Because capitalism is designed around constant competition, the pressure to pursue its very narrow goals is almost irresistible for companies, communities, and individual people. If any element of the system rejects the pursuit of efficiency, others who are more efficient will out- compete the resister who will be forced out.

Human beings are not machines. We are not merely cogs in an economic machine. It makes no sense that psychologically, culturally and in our day-to-day decision making we should primarily pursue efficiency, the lowest costs, and other valueless means-to-an-ends forms of thinking.

The most fundamental aspect of being human is our ability to experience raw emotion, wonder, love, freedom, pleasure and sensation. These are experiences totally outside the awareness of economics, corporations or computers, but each of us knows they are what makes life meaningful on a deep level. When your face is stained with tears—of happiness or sadness, but in either case being-ness—those are the moments you know you’re really alive.

Humans seek freedom, self-determination, adventure and challenges, whereas corporations, hierarchical authority structures and machines seek control, order, routine and the easiest, quickest and most boring solution to problems. Humans seek to express their humanity— we sing, write, draw, dance and rebel. Only living creatures can love, which is an irrational emotion that is also essential and even magic. It is the glue that makes society possible, makes our lives worth living, and can give us the strength and courage to organize, resist the capitalist destruction of the world, and survive. Yet love is totally invisible to capitalism—computers and corporations can’t love. These structures can’t comprehend solidarity that is based on love and that doesn’t depend on trading something for something else.

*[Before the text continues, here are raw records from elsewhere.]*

- amorphous multicomponent oxide with In, Ga and Zn cations in a mole ratio of 2:1:2, O atom (bonded to 3 In and 1 Zn; to 2 In and 2 Zn without the defect; 2.84 Å from the defect) at interstitial H (charge -1; as H on metal; nearest metals Zn at 1.7 Å, In at 1.8 Å, In at 2.4 Å, In at 3.1 Å and Zn at 3.6 Å): DFT (r2SCAN) (remark: such values missed their lab check; a learned potential made the glass; usually not the lowest form at this charge) quadrupole coupling C_Q of ¹⁷O 3.11 MHz, field-gradient asymmetry η 0.33
- InGaZnO4 (amorphous, quench rate = 3 K/ps), O atom (bonded to 3 In and 1 Ga; 3.52 Å from the defect) at interstitial H (charge -1; as a hydroxyl; nearest metals Zn at 2.4 Å, Ga at 2.5 Å, In at 2.6 Å, In at 2.7 Å and Zn at 3.0 Å): HSE06 on r²SCAN geometries (remark: such values missed their lab check; a learned potential made the glass; it may ionize in a larger cell; metals trap two of the electrons, and in HSE06 such forms are almost never as stable as charge +1; includes a lasting rearrangement of the glass) quadrupole coupling C_Q of ¹⁷O -2.90 MHz
- amorphous multicomponent oxide with In, Ga and Zn cations in a mole ratio of 3:1:1, O atom (bonded to 1 In and 2 Zn at 1.88 to 2.07 Å), quenched sample no. 2, free of defects: HSE06 on r²SCAN geometries (remark: such values missed their lab check; a learned potential made the glass; the sign means little, as η is near 1) quadrupole coupling C_Q of ¹⁷O -5.39 MHz
- amorphous In-Ga oxide (In:Ga = 2:1), O atom (bonded to 2 In and 1 Ga at 1.84 to 2.21 Å), defect-free, quenched sample 2: LAK on r²SCAN geometries (remark: such values missed their lab check; a learned potential made the glass) quadrupole coupling C_Q of ¹⁷O 5.67 MHz
- Ga2O3 with an amorphous structure, O atom (bonded to 3 Ga; 3.25 Å from the defect) at interstitial H (charge -1; as H on metal; nearest metals Ga at 1.6 Å, Ga at 2.3 Å, Ga at 2.6 Å, Ga at 2.7 Å and Ga at 3.1 Å): DFT (r2SCAN) (remark: such values missed their lab check; a learned potential made the glass; usually not the lowest form at this charge; includes a lasting rearrangement of the glass) quadrupole coupling C_Q of ¹⁷O 4.85 MHz, field-gradient asymmetry η 0.60
- amorphous In-Ga-Zn oxide (In:Ga:Zn = 3:1:2), O atom (bonded to 3 In; to 4 In without the defect; 3.44 Å from the defect) at interstitial H (charge -1; as a hydroxyl; nearest metals Zn at 2.5 Å, Ga at 2.6 Å, Zn at 2.6 Å, Zn at 2.6 Å and In at 2.7 Å): HSE06 on r²SCAN geometries (remark: such values missed their lab check; a learned potential made the glass; it may ionize in a larger cell; metals trap two of the electrons, and in HSE06 such forms are almost never as stable as charge +1; includes a lasting rearrangement of the glass; the sign means little, as η is near 1) quadrupole coupling C_Q of ¹⁷O 3.59 MHz
- amorphous multicomponent oxide with In, Ga and Zn cations in a mole ratio of 4:2:3, O atom (bonded to 1 Ga and 2 Zn; 2.89 Å from the defect) at interstitial H (charge -1; as H on metal; nearest metals In at 1.9 Å, In at 1.9 Å, Ga at 2.8 Å, Ga at 2.9 Å and In at 3.2 Å): DFT (r2SCAN) (remark: such values missed their lab check; a learned potential made the glass; usually not the lowest form at this charge; the sign means little, as η is near 1) quadrupole coupling C_Q of ¹⁷O 4.93 MHz, field-gradient asymmetry η 1
- amorphous multicomponent oxide with In, Ga and Zn cations in a mole ratio of 4:1:1, O atom (bonded to 3 In and 1 Zn; 2.82 Å from the defect) at interstitial H (charge -1; as a hydroxyl; nearest metals In at 2.4 Å, Zn at 2.5 Å, In at 2.5 Å, In at 2.8 Å and In at 2.9 Å): LAK on r²SCAN geometries (remark: such values missed their lab check; a learned potential made the glass; metals trap two of the electrons, and in HSE06 such forms are almost never as stable as charge +1; includes a lasting rearrangement of the glass) quadrupole coupling C_Q of ¹⁷O 1.93 MHz
- In2O3 with an amorphous structure, O atom (bonded to 3 In at 2.04 to 2.18 Å), quenched sample no. 1, free of defects: HSE06 on r²SCAN geometries (remark: such values missed their lab check; a learned potential made the glass) quadrupole coupling C_Q of ¹⁷O 3.70 MHz
- amorphous In-Ga oxide (In:Ga = 1:2), O atom (bonded to 1 In and 2 Ga; 2.43 Å from the defect) at interstitial H (charge -1; as a hydroxyl; nearest metals Ga at 2.3 Å, Ga at 2.5 Å, In at 2.7 Å, Ga at 2.9 Å and In at 3.1 Å): LAK on r²SCAN geometries (remark: such values missed their lab check; a learned potential made the glass; metals trap two of the electrons, and in HSE06 such forms are almost never as stable as charge +1) quadrupole coupling C_Q of ¹⁷O 4.42 MHz
- amorphous multicomponent oxide with In, Ga and Zn cations in a mole ratio of 5:1:3, O atom (bonded to 2 In, 1 Ga and 1 Zn; to 2 In and 1 Ga without the defect; 2.87 Å from the defect) at an O vacancy holding two H (charge 0; as two H on metals; the missing O was bonded to 3 In and 1 Ga; nearest metals Ga at 1.9 Å, In at 2.3 Å, In at 2.3 Å, In at 2.4 Å and In at 3.5 Å): LAK on r²SCAN geometries (remark: such values missed their lab check; a learned potential made the glass) quadrupole coupling C_Q of ¹⁷O 3.11 MHz
- amorphous gallium-zinc oxide (5:1 Ga:Zn), O atom (bonded to 3 Ga; 3.42 Å from the defect) at interstitial H (charge +1; as a hydroxyl; nearest metals Zn at 2.4 Å, Ga at 2.6 Å, Ga at 2.6 Å, Zn at 2.8 Å and Zn at 2.8 Å): DFT (r2SCAN) (remark: such values missed their lab check; a learned potential made the glass) quadrupole coupling C_Q of ¹⁷O 6.10 MHz, field-gradient asymmetry η 0.69
- amorphous In-Ga-Zn oxide (In:Ga:Zn = 1:2:1), O atom (bonded to 2 In and 2 Zn at 1.96 to 2.19 Å), defect-free, quenched sample 3: HSE06 on r²SCAN geometries (remark: such values missed their lab check; a learned potential made the glass; the sign means little, as η is near 1) quadrupole coupling C_Q of ¹⁷O 1.45 MHz
- amorphous multicomponent oxide with In, Ga and Zn cations in a mole ratio of 2:2:1, O atom (bonded to 2 In, 1 Ga and 1 Zn; 3.64 Å from the defect) at interstitial H (charge +1; as a hydroxyl; nearest metals In at 2.5 Å, In at 2.7 Å, In at 2.7 Å, In at 2.7 Å and Zn at 2.7 Å): DFT (r2SCAN) (remark: such values missed their lab check; a learned potential made the glass; includes a lasting rearrangement of the glass) quadrupole coupling C_Q of ¹⁷O -1.53 MHz, field-gradient asymmetry η 0.68
- amorphous indium-zinc oxide (1:3 In:Zn), O atom (bonded to 2 In and 2 Zn; 2.66 Å from the defect) at interstitial H (charge +1; as a hydroxyl; nearest metals Zn at 2.3 Å, In at 2.5 Å, Zn at 2.7 Å, Zn at 2.7 Å and Zn at 2.8 Å): LAK on r²SCAN geometries (remark: such values missed their lab check; a learned potential made the glass; includes a lasting rearrangement of the glass) quadrupole coupling C_Q of ¹⁷O 1.73 MHz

To create a new society, we have to figure out ways to resist the social structures and institutions that oppress people and are destroying the earth. We have to create alternative institutions that can meet people’s needs based on cooperation, sharing, free will, beauty, pleasure and ecological sustainability. Doing these things means we are re-organizing our priorities away from mainstream goals such as achieving success and getting material possessions.

To the extent the process of our struggle as well as our goals are based on human vs. system values—and to the extent we’re conscious of when we’re being guided by system-values and when we’re being guided by human values—we can decrease burnout by increasing our sense of meaningfulness. We won’t be seeking one path in our politics while self-judging our lives based on internalized values from the system. The part of our mind structured by the system is filled with a lot of “shoulds” that upon closer inspection may not make a lot of sense. It can be easy for our “reasonable” system-mind to doubt our human impulses for adventure, freedom and ill-advised love that can leave us dangling out on a limb.

Taking a different path or doing it yourself for your own reasons will be slower, more difficult and often very confusing and messy. Resisting the global machine means you’ll miss out on the treats it has to offer, and it may role over and crush you if you don’t step out of the way at the right moment. The funny thing is that a lot of times, enjoying easy treats makes you feel empty, while seeking complex, tough pleasures makes you feel alive and engaged. Taking the human and therefore sometimes irrational and inconvenient path seriously and following it with all your heart is what the world needs most right now. We’ve gone as far as we can with making things fast and cheap—now its time to build something meaningful and human.